Maggie was lucky enough to cross paths with a park ranger so she could get her junior ranger book signed. Brett and Maggie are working on getting ranger badges before we leave. A requirement is that you need to ask a ranger a question, Maggie's question...How cold is the water in the Savage River? We also learned that it rains somewhere in the park everyday. On our way out we saw a ptarmigan, the state bird of Alaska. Now they get to cross that off their badge requirements too.
We drove towards the park headquarters and ended up at the sled dog kennels. Funny how that worked out. Well, as you can imagine we spent over two hours there. The kennel was amazing, the dogs were amazing and the show they put on was amazing. What a difference from the kennel at Chena Hot Springs. The dogs here in Denali are actual working dogs. In the winter only 3 of the 92 miles of the park road are plowed so these
An evening stroll after dinner
Mind you it is nearly 10:00 pm in this photo.

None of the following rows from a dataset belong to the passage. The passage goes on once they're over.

Computed values

| Formula | Space group | System | Theory | Remark | Result |
|---|---|---|---|---|---|
| Cu2As | P4/nmm | - | PBEsol | not checked against measurements | AFS (sum of spin-up and spin-down) 30.3 Å⁻²; average carrier speed at the Fermi level 8.41 ×10⁵ m/s; density of states at the Fermi level 0.323 states/(eV atom) |
| amorphous In-Ga-Zn oxide (In:Ga:Zn = 1:3:6) | - | O atom (bonded to 1 In, 1 Ga and 2 Zn at 1.92 to 2.22 Å), defect-free, quenched sample 4 | r²SCAN with semicore states | such values missed their lab check; a learned potential made the glass | C_Q(¹⁷O) -2.46 MHz |
| a-Al2O3 on a-InGaZn4O7 | - | Zn atom (bonded to 1 H at 1.70 Å and 3 O at 1.94 to 2.12 Å; bonded to the added H; 0.4 Å into the amorphous InGaZn4O7 from the interface) at an O vacancy with added 2 H (charge +2; 1.2 Å into the amorphous Al2O3 from the interface) in a stack | r²SCAN ΔSCF on HSE06 geometries | atoms' shifts narrowly missed their lab check; one small model of the interface; includes a wider rearrangement of the stack | Zn 2p binding energy shift relative to the average inside the defect-free amorphous InGaZn4O7 1.15 eV |
| reaction H2O2 + Si(OH)3(CH2SiH3) → H2O + Si(OH)3(OCH2SiH3) in aqueous solution | - | 1 M undissociated species in pure water, implicit solvent only | ωB97M-V/C-PCM//B3LYP-D4 | checked against only a few measurements | ΔrG(25 °C) -308.7 kJ mol⁻¹ |
| NiAl | #221 | Al-terminated (100) surface, no reconstruction | LDA on rescaled PBEsol geometries | not checked against measurements | E_vac − EF 4.16 eV |
| amorphous InGaZnO4 of low density (4.75 g/cm³) | - | O atom (bonded to 2 Ga and 1 Zn; 3.63 Å from the defect) at interstitial H (charge -1; as a hydroxyl; nearest metals Zn at 2.6 Å, In at 2.7 Å, Ga at 2.7 Å, Zn at 2.8 Å and Ga at 2.9 Å) | r2SCAN | such values missed their lab check; a learned potential made the glass; metals trap two of the electrons, and in HSE06 such forms are almost never as stable as charge +1; includes a lasting rearrangement of the glass; the sign means little, as η is near 1 | C_Q(¹⁷O) 4.30 MHz; quadrupolar asymmetry 0.90 |
| monoclinic HfO2 | - | phosphorus atom occupying a hafnium lattice site, orientationally averaged, 1×10²⁰ cm⁻³ defects in the -1 charge state, P displaced from the lattice site on relaxation, without phonon–carrier scattering | HSE06 (partly with r²SCAN force constants) + T-matrix and Boltzmann transport | the same calculation in r2SCAN missed its lab check on dopants that give free carriers; the host's anharmonic force constants fit less well than usual | lattice thermal conductivity at 300 K with defect scattering from the mass difference only 12.3 W/(m·K) |
| wurtzite GaN | - | cobalt atom occupying a gallium lattice site, charge -1, spin 3/2, about C3v symmetry, nucleus: N with 3 Ga at 1.91 Å and 1 Co at 2.03 Å, 2.03 Å from the atom with the most spin, mean of 4 alike | HSE06 | - | ¹⁴N isotropic hyperfine coupling constant 4.60 MHz; ¹⁴N anisotropic hyperfine constant b (A∥ = a + 2b) 0.83 MHz; CQ(¹⁴N) -1.15 MHz; η_EFG 0.06; Voronoi spin population of the atom 0.059 electrons; net s-electron spin within the atom's projector augmented-wave sphere 0.005 electrons |
| gaseous CCl2Br⁺ | - | singlet, cation of: bromodichloromethyl radical | ωB97X-D3(BJ) | - | zero-point energy 0.224 eV |
| p(2×2)-O/Ir(111) (0.25 ML, fcc hollow) | - | C atom (bonded to 3 H and C; one of 3 alike) of intact adsorbed AlEt3, at a coverage of 0.98/nm² | RPBE ΔSCF on r²SCAN+rVV10 geometries | not checked against measurements; at best metastable, as a reacted form is lower | core-level C 1s binding-energy shift (relative to C bonded to 3 H and C in gaseous AlEt3, after adding the adsorbate-free surface's work function) -1.46 eV |
| the reaction 1/2 [CoCl2]2(g) + 5/3 SiH3CH3(g) → CoSi(s) + 2/3 SiCl3CH3(g) + 5/2 H2(g) + CH3(g) | - | - | r²SCAN+rVV10//rev-vdW-DF2 | this method missed its lab check, putting depositions too far uphill | electronic reaction energy ΔEr -1.14 eV; ΔrG at 200 °C, pi = 1 bar for every gas -2.17 eV; ΔrG at 300 °C, pi = 1 bar for every gas -2.34 eV; ΔrG at 400 °C, pi = 1 bar for every gas -2.52 eV |
| amorphous In-Ga oxide (In:Ga = 1:5) | - | H atom (neighbours Ga at 1.66 Å (which has 3 O), Ga at 1.71 Å (4 O); nearest O at 2.46 and 2.63 Å) at an O vacancy holding one H (charge 0; as H on metal; the missing O was bonded to 3 Ga; nearest metals Ga at 1.8 Å, Ga at 1.9 Å, Ga at 2.2 Å, Ga at 3.3 Å and In at 3.9 Å) | HSE06 on r²SCAN geometries | not checked against measurements; a learned potential made the glass; the structure isn't a minimum in HSE06; this form is never the stable one in HSE06 | ¹H isotropic hyperfine coupling constant 9.5 MHz; smallest-magnitude eigenvalue of the ¹H hyperfine matrix 7.2 MHz; intermediate-magnitude principal value of the ¹H hyperfine tensor 7.7 MHz; ¹H hyperfine coupling tensor principal component (largest in magnitude) 13.5 MHz |
| CN* → C* + N* on Ru(0001) | - | - | RPBE//rev-vdW-DF2 | the barrier may be too low, as DFT didn't follow the whole path | barrier height from the adsorbed reactant to the transition state 1.45 eV |
| S substituting for Co at the coincidence interface of Si-terminated CoSi2(111) with Ti(0001) | - | one solute atom per 0.86 nm², matched at 7:12 surface cells, rotated by 10.9°, Ti strained by -2.2% and -2.2% | RPBE | not checked against measurements; an idealized interface, with no sites tried inside the Ti; the partner has distorted; a lower, rearranged form isn't counted; the interface was relaxed in a higher electronic state | lowest segregation energy, referenced to a substitutional site in bulk CoSi2 (negative values favour segregation) -0.25 eV |
| amorphous Si3N4 with surface densities of 4.3 NH2 and 4.3 NH per nm² | - | reaction N-H* + MoO2Cl2 → N-MoO2Cl* + HCl at a full inhibitor layer of 1,2,4-triazole (bound by triazole + NH2* → C2H2N3* + NH3; 3.4 per nm²), 1.16 nm² surface unit cell, gas-phase pressure of 10 Pa | transition-state theory on ωB97M-V//r²SCAN+rVV10 | not checked against measurements; its edge-sharing tetrahedra may be unusually reactive; one patch of a glass that a learned potential made; other bonds change too; the slab has a lower form; with estimated vibrations | log10(k_−1/s⁻¹) for the reverse step at 400 °C 8.6; Ea for desorption of the gaseous product (Arrhenius, 400 °C) 0.62 eV; log10 of the first-order rate constant for desorption of the gaseous product in s⁻¹ at 400 °C 10.9 |
| amorphous indium gallium zinc oxide with an atomic ratio of In:Ga:Zn = 2:1:1 | - | H atom (neighbours Ga at 1.60 Å (which has 3 O), In at 2.14 Å (5 O); nearest O at 2.54 and 2.58 Å) at interstitial H (charge -1; as H on metal; nearest metals Ga at 1.6 Å, In at 2.1 Å, Ga at 2.9 Å, Ga at 3.3 Å and Ga at 3.7 Å) | r2SCAN | such values missed their lab check, which had only other elements; a learned potential made the glass; usually not the lowest form at this charge; includes a lasting rearrangement of the glass | C_Q(²H) 0.065 MHz; quadrupolar asymmetry 0.29 |
| (Na, In)-codoped w-ZnO with Na on 4.17% and In on 4.17% of cation sites | - | unstressed, disorder represented by a single Zn44Na2In2O48 quasirandom cell | r²SCAN+rVV10 | - | mean Bader net atomic charge on zinc 1.29 e; mean Bader net atomic charge on sodium 0.85 e; mean Bader net atomic charge on indium 1.84 e; mean Bader net atomic charge on oxygen -1.29 e |
| the gas-phase silylation TaBr5 + Si2H6 → Ta(SiH3)Br4 + SiH3Br | - | - | PBE0-D3(BJ)//ωB97X-D3(BJ) | not checked against measurements | ΔH_rxn at 298 K 30.2 kJ mol⁻¹ |
| amorphous SiO2 surface with an OH density of 4.1 nm⁻² | - | reaction O-[C4H12NSi]* + HfCl4 → O-HfCl3* + [C4H12NSi]Cl at a full inhibitor layer of bis(dimethylamino)dimethylsilane (bound by SiMe2(NMe2)2 + H* → SiC4H12N* + C2H7N; 2.1 per nm²), 1.45 nm² surface unit cell, gas-phase pressure of 10 Pa | transition-state theory on rev-vdW-DF2//r²SCAN+rVV10 | not checked against measurements; from a constrained structure, not a true saddle; one patch of a glass that a learned potential made; other bonds change too; the slab has a lower form; with estimated vibrations | base-10 logarithm of the per-site net rate in s⁻¹ at 150 °C, assuming no competing reactions -6.7; base-10 logarithm of the per-site net rate in s⁻¹ at 250 °C, assuming no competing reactions -5.7; base-10 logarithm of the per-site net rate in s⁻¹ at 350 °C, assuming no competing reactions -4.9 |
| adlayer of NiCp on Ni/Si-terminated NiSi(010) (axes b < a < c) | - | simulation cell of 1.16 nm² in the surface plane | rev-vdW-DF2 | not checked against measurements; the surface itself rearranges | adsorbate formation energy averaged over the layer, 3.5 nm⁻², with chemical potentials set by Ni(s), CH4(g) and H2(g) 4.52 eV |
| clean α-Al2O3(0001) | - | I atom (bonded to Al of the surface) of reacted HfI4 (split into HfI3 (on Al and O) and I (on Al)), at a coverage of 0.73/nm² | HSE06 ΔSCF on r²SCAN+rVV10 geometries | its lab check passed, but had no case like this; other products may be lower | iodine 3d5/2 ionisation energy referred to the adsorbate-free surface's vacuum level after calibration against a single measured line 623.63 eV |
| SiH2Cl2 adsorbed on hydroxylated wurtzite ZnO(0001), with 5.6 bridging OH per nm² | - | coverage 0.92 per nm², reacted: split into SiH2Cl (on O) and Cl (on Zn), 1 Si-Cl bond opened | HSE06-D3//r²SCAN+rVV10 | not checked against measurements; the slab has an unscreened polarization field; other products may be lower | reactive chemisorption energy, gas-phase reference (negative = exothermic) -3.46 eV |
| isolated system of one neutral carbon atom and one neutral vanadium atom | - | head-on impact, CM-frame energies, lowest electronic state obtained | scalar-relativistic Hartree-Fock | not checked against measurements | classical turning point at 3000 eV 0.2012 Å |
| a Si dangling bond (backed by two Si and one O) near the interface of HfO2/SiO2 on Si(001) (model 2) | - | 0.6 Å into the Si from interface 4, the lower (001) face of Si against SiO2 | HSE06 | one site in one model; this method missed its lab check | isotropic 29Si hyperfine parameter at the most spin-polarized atom in charge state 0 -461.4 MHz |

dogs do all the drive work. Hauling mail, transporting visitors, etc. etc. and of course we all had our favorite dog, Brett loved Lava, Hanna loved, loved, loved Pyro, Maggie loved, loved, loved, loved Nuna, Aaron found a special place for Mixtus, who from the picture below reminded us all of a special dog we hold close in our hearts, and I loved the little rambunctious puppy, Annie. Thank god they are not for sale or there was a chance we would have had a whole sled dog team of our own coming back to Michigan. On our way back to the camper we saw a mama moose with twins. Back at the camper we built another awesome campfire and grilled the most amazing burgers, potatoes and the best creation of all, taco tents. Again, we are without those darn hobo pie makers so we had to be creative with the tinfoil. We took two pieces of bread, buttered them up and filled them with leftover taco meat, cheese and jalapeños. Again, Brett thought it was the best meal ever. It is amazing what you can do with tinfoil and a fire. I am starting to feel like this lady
Aaron getting some firewood
You are allowed to cut up anything that is down and dead for wood, and at $10 for a small bundle Aaron did just that.

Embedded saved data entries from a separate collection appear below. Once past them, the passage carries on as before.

- TlHo3Te2 (Immm), (103) surface: r2SCAN+rVV10 specific surface energy 0.8 J/m²
- Fe-langasite Sr₃Fe₃TaSi₂O₁₄(101̄0) surface: r²SCAN specific surface energy 0.9 J/m²
- BiPtSe (P213), (210) surface: r²SCAN specific surface energy 0.6 J/m²
- Li₂Ag₅Cd(201) surface (Pbam, #55): r²SCAN specific surface energy 0.8 J/m²
- AuRhTe₄(100) surface (P2/m, #10): r2SCAN+rVV10 specific surface energy 0.5 J/m²
- cesium tungstate(210) surface (Pnma, #62): r2SCAN+rVV10 specific surface energy 0.4 J/m²
- Sc₆Ru₇Al₁₆(100) surface (Fm3̄m, #225): r2SCAN+rVV10 specific surface energy 2.1 J/m²
- alpha-zirconium diantimonide(110) surface: r²SCAN specific surface energy 0.9 J/m²
- AgHgGaS₃(112̄) surface (Cm, #8): r²SCAN specific surface energy 0.3 J/m²
- BaSnGeO₅(100) surface (C2/c, #15): r²SCAN specific surface energy 0.5 J/m²
- V₅Ge₃(110) surface (I4/mcm, #140): r²SCAN specific surface energy 2.0 J/m²
- Cu2HgSnTe4 (I-42m), (110) surface: r2SCAN+rVV10 specific surface energy 0.5 J/m²
- Pb₁₅CrTe₁₆(310) surface (Im3̄m, #229): r²SCAN specific surface energy 0.2 J/m²
- SrGaSiH (P3m1), (0001) surface: r2SCAN+rVV10 (remark: may be polar) specific surface energy 0.8 J/m²
- La4Ni3O10 (I4/mmm), (001) surface: r²SCAN specific surface energy 1.1 J/m²
- CuIn(001) surface (Pnma, #62): RPBE (remark: perhaps lowered by a distortion) specific surface energy 0.5 J/m²
- ThCr2Si2-type LaIr₂Si₂(105) surface: r²SCAN specific surface energy 1.6 J/m²
- ordered HgTe₀.₂₅S₀.₇₅(010) surface (Pmn2₁, #31): r2SCAN+rVV10 specific surface energy 0.3 J/m²
- La₂AlSb₄(101) surface (P4̄m2, #115): r2SCAN+rVV10 specific surface energy 0.9 J/m²
- LaPd₂Au(012) surface (Pmma, #51): r²SCAN specific surface energy 1.0 J/m²
- strontium plumbate(110) surface (P1̄, #2): r²SCAN specific surface energy 0.7 J/m²
- perovskite SrIrO₃(001) surface (Pnma, #62): r²SCAN specific surface energy 1.3 J/m²
- BaLa3Se4 (P63/mmc), (10-16) surface: r2SCAN+rVV10 specific surface energy 0.9 J/m²
- Ba₄AuSn₁₁O₁₆(010) surface (P1, #1): r²SCAN specific surface energy 0.3 J/m²
- NaGeTaO₅(221̄) surface (C2/c, #15): r²SCAN specific surface energy 1.2 J/m²
- MgAl2O4 (Cmcm), (131) surface: r²SCAN specific surface energy 1.5 J/m² [lab value: MgAl2O4 (spinel, Fd-3m): mean surface energy = 1.8 J/m² (surface enthalpy, average over faces, derived indirectly, oxide melt solution calorimetry)]
- YNiCu(011) surface (Cmcm, #63), spin-paired calculation: r²SCAN specific surface energy 1.2 J/m²
- sperrylite (platinum diarsenide), (210) slab: r²SCAN (remark: may be polar) specific surface energy 1.5 J/m²
- YNi₄In₆(100) surface (I4̄2m, #121), spin-paired calculation: r²SCAN specific surface energy 1.3 J/m²
- HfVAs(110) surface (I4/mmm, #139): r²SCAN specific surface energy 1.6 J/m²
- SbO(AsO₄) (P2₁2₁2₁, #19), (001) slab: r²SCAN specific surface energy 1.1 J/m²
- Ca₂PN₃(010) surface (Cmc2₁, #36): r²SCAN (remark: perhaps lowered by a distortion) specific surface energy 1.1 J/m²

whose blog I read. I hated her blog because all she talked about was what she and her boring husband had for dinner! Burgers and green beans, chicken and rice and on and on. Let me know if I start to go down that road. After dinner we took a walk down to the river, with bear spray in hand. Some trails are marked but most of the time in this park you just pave your own way. Thankfully this one was paved for us. Well our fire got rained out so it was inside for checkers and off to bed.
Total Mileage: not much today
Forget the plates for awhile!
Wildlife Report: 1 caribou, 3 moose, 1 ptarmigan, many artic ground squirrels
Funny: Aaron was happy because he found a sweatshirt at the merchantile...well at the campfire Hanna started teasing him because it read, "The mountains are calling, and I must go!". She just would not let up and actually if youthink about it, the saying is quite funny. Then Brett chimes in, "Daddy, did you know it said that before you bought it?". Aaron just hung his head and took the abuse all night,
and the next day too.
Alaskan Trivia: How cold do you think the Savage River water was?
I should probably answer the trivia questions I asked right?
1) and ulu is an Alaskan/Eskimo knife. 2) a pipeline pig is a huge machine that travels in the pipeline and cleans out the wax so the oil flows smoothly 3) a "you-glee-a" is actually called a bell on a moose, we had someone guess "dewlap" and we'll give you that, but technically on a moose it is a bell.